- [SUPPLIED TEXT]
_ _ _ _ _
The snapshots loaded before are the \(x\) and \(y\) components of the velocity field, parameterised with respect to the inlet velocity. We are going to store them in numpy arrays of the following shape \(N_{params}\times N_t\times \mathcal{N}_h\), where \(N_{params}\) is the number of parameters (inlet velocities), \(N_t\) is the number of time steps, and \(\mathcal{N}_h\) is the number of spatial degrees of freedom.

[3]:

snapshots_np = {var_name: np.zeros((Ns, Nt, Nhx * Nhy)) for var_name in var_names}

for i in range(Ns):
    for var_name in var_names:
        for tt in range(Nt):
            snapshots_np[var_name][i, tt, :] = snap_data[i][var_name][tt].ravel(order='F')

Nh = Nhx * Nhy

from sklearn.model_selection import train_test_split
train_params, test_params = train_test_split(np.arange(Ns), test_size=0.2, random_state=7)

In the following, we will compare the modes, the singular values, the reconstruction errors and the computational times of the different SVD methods implemented in pyforce.

[4]:

cpu_times = dict()

import warnings
warnings.filterwarnings("ignore", category=RuntimeWarning)

Baseline: randomised SVD

In this section, we are going to compute the modes and the singular values adopting a monolithic approach, i.e., stacking all the snapshots in a single matrix and applying the randomised SVD algorithm from pyforce.

[5]:

from pyforce.tools.functions_list import FunctionsList
snaps = {
    var_name: FunctionsList(snap_matrix = snapshots_np[var_name][train_params].reshape(-1, Nh).T) # Only training snapshots
    for var_name in var_names
}

from pyforce.offline.pod import rSVD
from time import process_time

rsvd = dict()
_ _ _ _ _
- [WORK INSTRUCTION] In the text on comparing SVD methods, what approach does the baseline section use to compute the modes and singular values?
_ _ _ _ _
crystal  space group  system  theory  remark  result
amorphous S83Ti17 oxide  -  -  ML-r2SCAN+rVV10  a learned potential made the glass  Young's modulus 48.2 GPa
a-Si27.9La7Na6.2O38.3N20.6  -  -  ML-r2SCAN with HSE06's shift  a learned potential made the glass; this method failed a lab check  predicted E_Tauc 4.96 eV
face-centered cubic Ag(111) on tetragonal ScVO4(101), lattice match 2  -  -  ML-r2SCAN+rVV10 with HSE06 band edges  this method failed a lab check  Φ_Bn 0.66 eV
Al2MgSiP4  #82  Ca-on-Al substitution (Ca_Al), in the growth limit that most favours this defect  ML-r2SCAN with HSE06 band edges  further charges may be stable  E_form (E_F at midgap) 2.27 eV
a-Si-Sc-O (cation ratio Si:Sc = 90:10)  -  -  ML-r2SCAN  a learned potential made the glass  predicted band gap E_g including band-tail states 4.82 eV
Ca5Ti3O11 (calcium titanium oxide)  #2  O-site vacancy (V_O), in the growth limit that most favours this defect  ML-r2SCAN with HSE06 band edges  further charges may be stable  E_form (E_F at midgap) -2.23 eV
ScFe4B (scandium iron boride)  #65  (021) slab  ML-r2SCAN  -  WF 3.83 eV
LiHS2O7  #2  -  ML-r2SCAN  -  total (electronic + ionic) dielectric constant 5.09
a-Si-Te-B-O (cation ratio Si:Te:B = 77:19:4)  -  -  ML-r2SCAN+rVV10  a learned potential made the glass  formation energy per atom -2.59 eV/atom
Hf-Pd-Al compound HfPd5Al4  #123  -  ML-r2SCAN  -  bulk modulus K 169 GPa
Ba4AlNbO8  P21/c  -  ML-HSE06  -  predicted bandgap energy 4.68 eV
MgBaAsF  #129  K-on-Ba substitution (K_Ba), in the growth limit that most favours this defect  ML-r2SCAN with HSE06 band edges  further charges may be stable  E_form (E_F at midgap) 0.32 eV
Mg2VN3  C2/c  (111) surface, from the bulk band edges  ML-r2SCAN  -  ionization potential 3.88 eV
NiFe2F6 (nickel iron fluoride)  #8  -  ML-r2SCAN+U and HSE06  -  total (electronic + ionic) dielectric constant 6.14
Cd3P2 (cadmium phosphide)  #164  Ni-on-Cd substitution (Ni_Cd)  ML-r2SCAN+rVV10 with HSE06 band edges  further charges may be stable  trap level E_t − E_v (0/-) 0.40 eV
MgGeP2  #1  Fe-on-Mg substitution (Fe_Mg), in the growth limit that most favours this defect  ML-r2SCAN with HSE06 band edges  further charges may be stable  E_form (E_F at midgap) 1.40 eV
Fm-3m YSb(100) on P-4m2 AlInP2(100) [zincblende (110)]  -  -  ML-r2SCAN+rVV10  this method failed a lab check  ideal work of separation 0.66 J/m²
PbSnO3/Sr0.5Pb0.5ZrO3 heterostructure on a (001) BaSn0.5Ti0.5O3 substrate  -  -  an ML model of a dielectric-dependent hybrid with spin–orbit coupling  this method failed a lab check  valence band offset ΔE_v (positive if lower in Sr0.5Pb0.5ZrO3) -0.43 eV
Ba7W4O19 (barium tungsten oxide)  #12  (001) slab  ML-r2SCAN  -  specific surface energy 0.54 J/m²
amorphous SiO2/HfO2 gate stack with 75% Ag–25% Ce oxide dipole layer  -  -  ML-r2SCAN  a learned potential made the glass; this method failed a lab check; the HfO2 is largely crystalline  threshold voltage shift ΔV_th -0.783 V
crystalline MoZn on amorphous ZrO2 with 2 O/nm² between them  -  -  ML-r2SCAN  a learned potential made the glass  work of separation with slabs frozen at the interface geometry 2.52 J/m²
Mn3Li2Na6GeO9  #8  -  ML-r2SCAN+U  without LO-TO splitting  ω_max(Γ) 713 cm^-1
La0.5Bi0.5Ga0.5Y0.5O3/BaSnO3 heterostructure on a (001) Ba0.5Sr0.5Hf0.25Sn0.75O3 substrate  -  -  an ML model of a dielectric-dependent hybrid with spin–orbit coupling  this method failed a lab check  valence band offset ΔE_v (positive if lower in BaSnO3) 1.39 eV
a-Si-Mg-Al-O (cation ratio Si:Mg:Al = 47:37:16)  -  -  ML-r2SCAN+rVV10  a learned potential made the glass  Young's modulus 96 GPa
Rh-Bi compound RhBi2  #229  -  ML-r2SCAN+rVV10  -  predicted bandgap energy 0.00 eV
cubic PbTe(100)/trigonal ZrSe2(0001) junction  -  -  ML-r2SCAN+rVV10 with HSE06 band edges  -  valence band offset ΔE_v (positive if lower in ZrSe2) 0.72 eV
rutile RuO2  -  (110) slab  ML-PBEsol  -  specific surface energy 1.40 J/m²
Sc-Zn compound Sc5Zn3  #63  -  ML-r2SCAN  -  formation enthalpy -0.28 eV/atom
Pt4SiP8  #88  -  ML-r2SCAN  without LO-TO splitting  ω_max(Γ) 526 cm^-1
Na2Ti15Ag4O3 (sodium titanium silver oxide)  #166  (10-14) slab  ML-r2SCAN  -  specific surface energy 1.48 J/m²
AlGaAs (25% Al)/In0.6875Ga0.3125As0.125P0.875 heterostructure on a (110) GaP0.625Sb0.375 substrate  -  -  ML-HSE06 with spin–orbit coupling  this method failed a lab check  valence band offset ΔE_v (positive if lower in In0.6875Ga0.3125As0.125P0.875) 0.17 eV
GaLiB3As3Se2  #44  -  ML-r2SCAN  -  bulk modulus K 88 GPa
_ _ _ _ _
- [OUTPUT OF THE TASK] A monolithic approach: it stacks all the snapshots in a single matrix and applies the randomised SVD algorithm from pyforce.